The Commission also found fuck to be profane:
We also find, as an independent ground, that the use of the phrase at issue here in the context and at the time of day here constitutes “profane” language under 18 U.S.C. § 1464. The term “profanity” is commonly defined as “vulgar, irreverent, or coarse language.”34 The Seventh Circuit, in its most recent decision defining “profane” under section 1464, stated that the term is “construable as denoting certain of those personally reviling epithets naturally tending to provoke violent resentment or denoting language so grossly offensive to members of the public who actually hear it as to amount to a nuisance.”35 We find that the broadcast of the phrase at issue here in the context and at the time of day qualifies as “profane” under the Seventh Circuit nuisance rationale.36 Use of the “F-Word” in the context at issue here is also clearly the kind of vulgar and coarse language that is commonly understood to fall within the definition of “profanity.”

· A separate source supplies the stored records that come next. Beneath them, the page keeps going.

Estimates from a network trained on simulations.

* K3TlHg4Se4 (potassium thallium mercury selenide) (P2_1/c): ML-r2SCAN, quasi-harmonic to first order mean linear thermal expansion at 300 K by r2SCAN 27.4 10⁻⁶/K
* Al35Sb9MoAs9P18 (P2_1): ML-r²SCAN mean linear thermal expansion at 300 K 4.5 ppm/K
* Mg30NiFeO32 (magnesium nickel iron oxide) (P4/mmm): ML-r2SCAN+U mean linear thermal expansion at 300 K 9.7 ppm/K
* YAgO2 (yttrium silver oxide) (P2_1/c): ML-r2SCAN, quasi-harmonic to first order mean linear thermal expansion at 300 K by r2SCAN 6.8 10⁻⁶/K
* LaGaAs2 (lanthanum gallium arsenide) (Pnma): ML-r2SCAN, quasi-harmonic to first order mean linear thermal expansion at 300 K by r2SCAN 12.9 10⁻⁶/K
* Mg-Nb-Ir-Pt compound MgNbIrPt (F-43m): ML-r2SCAN, quasi-harmonic to first order mean linear thermal expansion at 300 K by r2SCAN 9.7 10⁻⁶/K
* Mg5CrS6 (C2/m): ML-r2SCAN+rVV10 mean linear thermal expansion at 300 K 14.0 ppm/K
* Mg2Ni4SnSb (magnesium nickel tin antimonide) (P4/mmm): ML-r2SCAN, quasi-harmonic to first order mean linear thermal expansion at 300 K by r2SCAN 18.3 10⁻⁶/K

Can this definition of "profane" can survive First Amendment scrutiny?

I have a hard time arguing that Bono should be able to say fuck whenever and wherever he wants. It doesn't bother me terribly that the FCC wants to keep the broadcast airwaves free of such crudity. But the FCC's reasoning is off: the Enforcement Bureau was right to focus on the lack of any sexual context and the fleeting, inadvertent, unscripted nature of Bono's use. And where does this end? With 7-second delays on all football games and tennis matches so that the excited utterances of linemen and McEnroe wannabe's will be cleansed from our ears? For the time being, cable is exempt from this ruling, but there appears to be no reason in law why cable franchises can't be held to the same standard as broadcasters. That would seem to be the message from the Court in Denver Area Educational Telecommunications Consortium, Inc., et al. v. Federal Communications Commission et al. ("Cable television broadcasting, including access channel broadcasting, is as 'ccessible to children' as over the air broadcasting, if not more so. Cable television systems, including access channels, 'have established a uniquely pervasive presence in the lives of all Americans.' 'Patently offensive' material from these stations can 'confron[t] the citizen' in the 'privacy of the home with little or no prior warning.'")

Cleaning up the airwaves so that those who want to avoid crude speech and images is a fine goal. But it should be done in a manner that does not throw out the baby with the bathwater. The FCC's opinion in this case has no limiting principal and no handrail for the slippery slope to censorship of all artistic expression (yes, including the artistic use of fuck).